Intel® IXP42X Product Line of Network Processors and IXC1100 Control Plane Processor
September 2006 DM
Order Number: 252480-006US 141
Intel XScale® Processor—Intel® IXP42X product line and IXC1100 control plane processors
3.7.4.4 Data/Bus Request Buffer Full Mode
The Data Cache has buffers available to service cache misses or uncacheable accesses.
For every memory request that the Data Cache receives from the processor core a
buffer is speculatively allocated in case an external memory request is required or
temporary storage is needed for an unaligned access. If no buffers are available, the
Data Cache will stall the processor core. How often the Data Cache stalls depends on
the performance of the bus external to the IXP42X product line and IXC1100 control
plane processors and what the memory access latency is for Data Cache miss requests
to external memory. If the IXP42X product line and IXC1100 control plane processors
memory access latency is high, possibly due to starvation, these Data Cache buffers
will become full. This performance monitoring mode is provided to see if the IXP42X
product line and IXC1100 control plane processors are being starved of the bus
external to the IXP42X product line and IXC1100 control plane processors, which will
effect the performance of the application running on the IXP42X product line and
IXC1100 control plane processors.
PMN0 accumulates the number of clock cycles the processor is being stalled due to this
condition and PMN1 monitors the number of times this condition occurs.
Statistics derived from these two events:
The average number of cycles the processor stalled on a data-cache access that
may overflow the data-cache buffers. This is calculated by dividing PMN0 by PMN1.
This statistic lets you know if the duration event cycles are due to many requests or
are attributed to just a few requests. If the average is high, the IXP42X product line
and IXC1100 control plane processors may be starved of the bus external to the
IXP42X product line and IXC1100 control plane processors.
The percentage of total execution cycles the processor stalled because a Data
Cache request buffer was not available. This is calculated by dividing PMN0 by
CCNT, which was used to measure total execution time.
3.7.4.5 Stall/Write-Back Statistics
When an instruction requires the result of a previous instruction and that result is not
yet available, the IXP42X product line and IXC1100 control plane processors stall in
order to preserve the correct data dependencies. PMN0 counts the number of stall
cycles due to data-dependencies. Not all data-dependencies cause a stall; only the
following dependencies cause such a stall penalty:
Load-use penalty: attempting to use the result of a load before the load completes.
To avoid the penalty, software should delay using the result of a load until it’s
available. This penalty shows the latency effect of data-cache access.
Multiply/Accumulate-use penalty: attempting to use the result of a multiply or
multiply-accumulate operation before the operation completes. Again, to avoid the
penalty, software should delay using the result until it’s available.
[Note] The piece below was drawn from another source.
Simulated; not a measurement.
{"material": "amorphous Ti₀.₈Zr₀.₂O₂ on Si₃Ge", "family": "amorphous insulators on silicon, germanium and other cubic channels", "design": {"channel": "Si3Ge", "host": "Ti", "guest": "Zr", "share": 0.2, "nitrogen": 0}, "what": "one cell of amorphous Ti₀.₈Zr₀.₂O₂", "formula": "Ti28Zr7O70", "method": "Quenched from the melt with the learned potential PET-MAD, which also gave the vibrations, and relaxed with its cell in r²SCAN (our DFT code). The gap with vibrations is from one snapshot, so its difference from the gap at rest is noisy. A gap is at Γ. It passes over one filled level for every 20 anions, and up to as many empty ones that are spread over fewer than ten atoms. The optical permittivity is from r²SCAN in VASP.", "check_against_measurements": {"summary": "This method failed its check, against internal photoemission from one group on 12 channels and photoemission from seven groups on silicon. Between channels, a change in the insulator's conduction edge over the channel's valence edge was 0.68 eV off (root mean square), where 0.5 was allowed and predicting no change gives 0.70. A change of insulator was 0.69 eV off for electrons, against 0.64, and 0.87 for holes, against 0.92. Without silica, both were about twice as far off as predicting no change. Against internal photoemission, the conduction edges of insulators other than silica lay 0.5 eV too low on silicon, on average, and 0.5 eV too high on germanium. Barriers for holes were 0.7 eV too high on average, and Al₂O₃'s and HfO₂'s on silicon 0.9 to 2.3 eV too high. Nine of the alloy channels weren't compared, SiGe among them. The channel's gap, which the barrier for electrons subtracts, is unchecked, as are the density, the permittivity and the bonds.", "properties": {}}, "caveats": ["By our own rule, a cell is partly crystallised if its cations' strongest Bragg peak is over half a perfect crystal's. Glassy ones have 0.15 to 0.4 of it, and some lie between.", "The hybrid's gaps of these glasses can miss those of real films by about 2 eV either way. Silica's is 9.9 eV against a measured 8.9 (Afanas'ev and Stesmans, 2000)."], "quench_ps": 14.1, "partly_crystallised": false, "gap_ev": {"r2scan": 3.178, "hse06": 4.365, "dielectric_dependent_pbe0": 4.869, "dielectric_dependent_pbe0_with_vibrations": 4.558}, "cations": {"Ti": {"anions_around": 5.393, "median_bond_angstrom": 1.933}, "Zr": {"anions_around": 6.429, "median_bond_angstrom": 2.121}}, "largest_force_left_ev_angstrom": 0.032, "structure_from_learned_potential": {"lattice_angstrom": [[11.336, 0.0, 0.0], [0.0, 11.336, 0.0], [0.0, 0.0, 11.336]], "sites_fractional": [["O", 0.3189, 0.3888, 0.0095], ["Ti", 0.8856, 0.9919, 0.3817], ["Ti", 0.8087, 0.1045, 0.8809], ["O", 0.5274, 0.9945, 0.4678], ["Ti", 0.091, 0.3991, 0.4564], ["O", 0.3056, 0.6685, 0.7609], ["O", 0.1208, 0.1682, 0.2359], ["Ti", 0.7714, 0.7313, 0.3081], ["O", 0.0276, 0.8808, 0.7338], ["O", 0.168, 0.4917, 0.5499], ["Ti", 0.6992, 0.7065, 0.5955], ["O", 0.1261, 0.6529, 0.349], ["O", 0.1657, 0.4084, 0.3069], ["Ti", 0.5458, 0.6569, 0.0619], ["O", 0.8659, 0.9467, 0.5523], ["O", 0.3584, 0.6234, 0.4017], ["O", 0.7577, 0.0911, 0.3807], ["O", 0.3902, 0.2792, 0.4405], ["O", 0.1335, 0.7185, 0.9043], ["Ti", 0.7776, 0.994, 0.1269], ["O", 0.7177, 0.9056, 0.2706], ["O", 0.5352, 0.2604, 0.0059], ["Ti", 0.1749, 0.78, 0.7558], ["O", 0.5435, 0.498, 0.0647], ["O", 0.9197, 0.0173, 0.2142], ["O", 0.5641, 0.3363, 0.5606], ["O", 0.3788, 0.0433, 0.6193], ["Zr", 0.27, 0.2466, 0.3101], ["O", 0.7226, 0.3507, 0.401], ["O", 0.0618, 0.8174, 0.1633], ["O", 0.856, 0.725, 0.6158], ["Ti", 0.5537, 0.477, 0.6394], ["Zr", 0.2491, 0.5622, 0.9347], ["Zr", 0.3725, 0.0396, 0.7992], ["O", 0.9121, 0.8118, 0.3504], ["O", 0.5718, 0.184, 0.3802], ["O", 0.4111, 0.6444, 0.9502], ["O", 0.7543, 0.9612, 0.8137], ["Zr", 0.36, 0.9203, 0.4583], ["O", 0.387, 0.4197, 0.2594], ["Ti", 0.4633, 0.3696, 0.1172], ["O", 0.7143, 0.5332, 0.584], ["O", 0.1109, 0.7117, 0.6204], ["O", 0.7692, 0.8608, 0.0403], ["O", 0.9477, 0.1156, 0.803], ["O", 0.559, 0.5191, 0.4061], ["Ti", 0.6311, 0.8821, 0.9515], ["Ti", 0.5166, 0.661, 0.334], ["O", 0.2614, 0.8504, 0.3038], ["O", 0.152, 0.2529, 0.4744], ["Ti", 0.1225, 0.0881, 0.4886], ["Ti", 0.1333, 0.8419, 0.0248], ["O", 0.3848, 0.2115, 0.1697], ["O", 0.4647, 0.0008, 0.2203], ["Ti", 0.0956, 0.8034, 0.3204], ["Zr", 0.5066, 0.1597, 0.5588], ["O", 0.4881, 0.8789, 0.8262], ["Ti", 0.5783, 0.2814, 0.85], ["O", 0.4786, 0.8198, 0.3485], ["O", 0.2022, 0.5916, 0.0971], ["Ti", 0.602, 0.017, 0.327], ["Zr", 0.2569, 0.5611, 0.2601], ["O", 0.2664, 0.0701, 0.405], ["O", 0.4062, 0.0585, 0.9762], ["O", 0.4016, 0.5032, 0.6176], ["Ti", 0.7969, 0.4808, 0.4511], ["Ti", 0.7377, 0.9759, 0.6513], ["O", 0.8734, 0.2588, 0.2211], ["O", 0.0816, 0.9032, 0.4623], ["Ti", 0.5265, 0.3592, 0.381], ["O", 0.6164, 0.707, 0.9158], ["O", 0.3173, 0.8032, 0.5738], ["Ti", 0.4945, 0.1111, 0.0886], ["Ti", 0.985, 0.8239, 0.5913], ["O", 0.2392, 0.9211, 0.7973], ["Ti", 0.3921, 0.849, 0.1885], ["Ti", 0.9911, 0.1721, 0.1494], ["Ti", 0.1954, 0.2956, 0.9375], ["O", 0.4162, 0.6701, 0.1897], ["O", 0.6386, 0.0385, 0.989], ["O", 0.5609, 0.6545, 0.6894], ["O", 0.977, 0.1103, 0.4248], ["Ti", 0.477, 0.7185, 0.8135], ["O", 0.1212, 0.0709, 0.6425], ["O", 0.0763, 0.9717, 0.9578], ["Ti", 0.0896, 0.042, 0.8023], ["O", 0.563, 0.4275, 0.7931], ["O", 0.5944, 0.335, 0.2248], ["O", 0.6654, 0.1097, 0.6239], ["O", 0.6406, 0.6733, 0.2095], ["Ti", 0.7274, 0.2357, 0.2862], ["O", 0.643, 0.8541, 0.6281], ["O", 0.1582, 0.4274, 0.8588], ["O", 0.9357, 0.4197, 0.4894], ["O", 0.0723, 0.2558, 0.0271], ["O", 0.7305, 0.2377, 0.844], ["O", 0.832, 0.585, 0.3328], ["O", 0.4828, 0.1872, 0.761], ["Zr", 0.2844, 0.6224, 0.5667], ["O", 0.2849, 0.8622, 0.0711], ["O", 0.2205, 0.154, 0.8438], ["O", 0.6595, 0.1112, 0.1838], ["O", 0.5271, 0.8366, 0.0725], ["O", 0.864, 0.1063, 0.0303], ["O", 0.6696, 0.7228, 0.4331]]}, "structure_after_r2scan": {"lattice_angstrom": [[11.12, -0.138, 0.077], [-0.138, 11.481, 0.21], [0.077, 0.21, 11.43]], "sites_fractional": [["O", 0.3229, 0.3847, 0.0019], ["Ti", 0.8814, 0.9925, 0.3773], ["Ti", 0.808, 0.1049, 0.8794], ["O", 0.5196, 0.9939, 0.4643], ["Ti", 0.0885, 0.3925, 0.4672], ["O", 0.3053, 0.6665, 0.7656], ["O", 0.1245, 0.1815, 0.2288], ["Ti", 0.7684, 0.7365, 0.3086], ["O", 0.0244, 0.8719, 0.7391], ["O", 0.1631, 0.4888, 0.5557], ["Ti", 0.6972, 0.7067, 0.5952], ["O", 0.1198, 0.6536, 0.3483], ["O", 0.1592, 0.4095, 0.3184], ["Ti", 0.5466, 0.661, 0.0654], ["O", 0.8704, 0.9472, 0.5501], ["O", 0.3542, 0.6186, 0.4059], ["O", 0.7603, 0.0983, 0.3757], ["O", 0.3916, 0.2813, 0.441], ["O", 0.1312, 0.7111, 0.9127], ["Ti", 0.7751, 0.0016, 0.1257], ["O", 0.717, 0.915, 0.274], ["O", 0.5413, 0.2651, 0.0069], ["Ti", 0.1716, 0.7749, 0.7649], ["O", 0.5452, 0.5047, 0.0678], ["O", 0.922, 0.0248, 0.2093], ["O", 0.5656, 0.3361, 0.5625], ["O", 0.3763, 0.0431, 0.6228], ["Zr", 0.2685, 0.2523, 0.3113], ["O", 0.7222, 0.3553, 0.3925], ["O", 0.0572, 0.8071, 0.1632], ["O", 0.8561, 0.724, 0.6139], ["Ti", 0.5545, 0.4713, 0.6422], ["Zr", 0.249, 0.5571, 0.937], ["Zr", 0.3765, 0.0338, 0.801], ["O", 0.9119, 0.8222, 0.3524], ["O", 0.5724, 0.1854, 0.38], ["O", 0.4118, 0.6474, 0.9532], ["O", 0.7491, 0.9609, 0.8155], ["Zr", 0.351, 0.9167, 0.452], ["O", 0.3802, 0.4176, 0.2534], ["Ti", 0.4631, 0.3712, 0.1142], ["O", 0.711, 0.5352, 0.5808], ["O", 0.1111, 0.7076, 0.6303], ["O", 0.7723, 0.8683, 0.0446], ["O", 0.9477, 0.1111, 0.7979], ["O", 0.5593, 0.5181, 0.3997], ["Ti", 0.64, 0.8861, 0.9484], ["Ti", 0.5102, 0.6632, 0.3373], ["O", 0.2563, 0.8552, 0.301], ["O", 0.1515, 0.2481, 0.4813], ["Ti", 0.126, 0.0845, 0.4912], ["Ti", 0.1294, 0.8365, 0.025], ["O", 0.3868, 0.2124, 0.1723], ["O", 0.4654, 0.0003, 0.2183], ["Ti", 0.0929, 0.8027, 0.3204], ["Zr", 0.5054, 0.1583, 0.5581], ["O", 0.4905, 0.8812, 0.8277], ["Ti", 0.58, 0.2758, 0.8493], ["O", 0.4716, 0.8188, 0.3454], ["O", 0.202, 0.5755, 0.1001], ["Ti", 0.6006, 0.0263, 0.3283], ["Zr", 0.2507, 0.5605, 0.2645], ["O", 0.2675, 0.0748, 0.4023], ["O", 0.4065, 0.0653, 0.9757], ["O", 0.4017, 0.5039, 0.6223], ["Ti", 0.7939, 0.483, 0.4503], ["Ti", 0.7413, 0.9736, 0.6509], ["O", 0.8764, 0.2667, 0.2129], ["O", 0.0964, 0.8948, 0.4705], ["Ti", 0.5289, 0.362, 0.379], ["O", 0.6217, 0.7154, 0.9193], ["O", 0.3263, 0.7962, 0.5708], ["Ti", 0.4925, 0.1163, 0.0898], ["Ti", 0.9912, 0.8236, 0.5946], ["O", 0.2385, 0.9148, 0.8032], ["Ti", 0.3959, 0.8496, 0.1839], ["Ti", 0.9915, 0.1771, 0.1459], ["Ti", 0.2002, 0.2924, 0.9261], ["O", 0.4142, 0.6696, 0.1931], ["O", 0.6419, 0.0395, 0.9923], ["O", 0.5647, 0.6506, 0.6982], ["O", 0.9873, 0.1014, 0.4121], ["Ti", 0.4812, 0.7212, 0.8163], ["O", 0.1209, 0.0588, 0.6438], ["O", 0.0694, 0.9646, 0.9575], ["Ti", 0.0905, 0.0371, 0.804], ["O", 0.5648, 0.4216, 0.7951], ["O", 0.594, 0.3381, 0.2222], ["O", 0.6667, 0.1025, 0.6164], ["O", 0.6424, 0.681, 0.2108], ["Ti", 0.7282, 0.2424, 0.2808], ["O", 0.6443, 0.8528, 0.6263], ["O", 0.1632, 0.4268, 0.8526], ["O", 0.9296, 0.4171, 0.4927], ["O", 0.0743, 0.2535, 0.0153], ["O", 0.7342, 0.2354, 0.8339], ["O", 0.8337, 0.5956, 0.3388], ["O", 0.4868, 0.183, 0.7588], ["Zr", 0.2817, 0.6203, 0.5752], ["O", 0.2821, 0.8602, 0.0713], ["O", 0.2194, 0.1489, 0.8391], ["O", 0.6592, 0.12, 0.1814], ["O", 0.5251, 0.8369, 0.0717], ["O", 0.8652, 0.1141, 0.0264], ["O", 0.6631, 0.7251, 0.4331]]}, "run_times": ["r²SCAN and HSE06 on the channel's crystal in our DFT code (8 atoms): 120 s on 16 vCPUs (Intel Xeon).", "melt, quench and vibrations of the glass with PET-MAD, 6 runs (105 atoms): 916 to 2,461 s each on 4 vCPUs (AMD EPYC, Intel Xeon).", "r²SCAN relaxation of the glass in our DFT code, 6 runs (105 atoms): 199 to 940 s each on 16 vCPUs (AMD EPYC, Intel Xeon).", "levels of the glass in our DFT code, once with HSE06 and twice with dielectric-dependent PBE0, 6 runs (105 atoms): 274 to 733 s each on 16 vCPUs (AMD EPYC, Intel Xeon).", "melt and quench of the insulator on the channel with PET-MAD, 10 runs (224 atoms): 690 to 1,051 s each on 16 vCPUs (AMD EPYC, Intel Xeon).", "r²SCAN relaxation of the stack in our DFT code, 10 runs (224 atoms): 220 to 467 s each on 16 vCPUs (AMD EPYC, Intel Xeon)."]}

ALU use penalty: there are a few isolated cases where back to back ALU operations
may result in one cycle delay in the execution. These cases are defined in
Table 3.9, “Performance Considerations” on page 159.
PMN1 counts the number of write-back operations emitted by the data cache. These
write-backs occur when the data cache evicts a dirty line of data to make room for a
newly requested line or as the result of clean operation (CP15, register 7).
Statistics derived from these two events:
The percentage of total execution cycles the processor stalled because of a data
dependency. This is calculated by dividing PMN0 by CCNT, which was used to
measure total execution time. Often a compiler can reschedule code to avoid these
penalties when given the right optimization switches.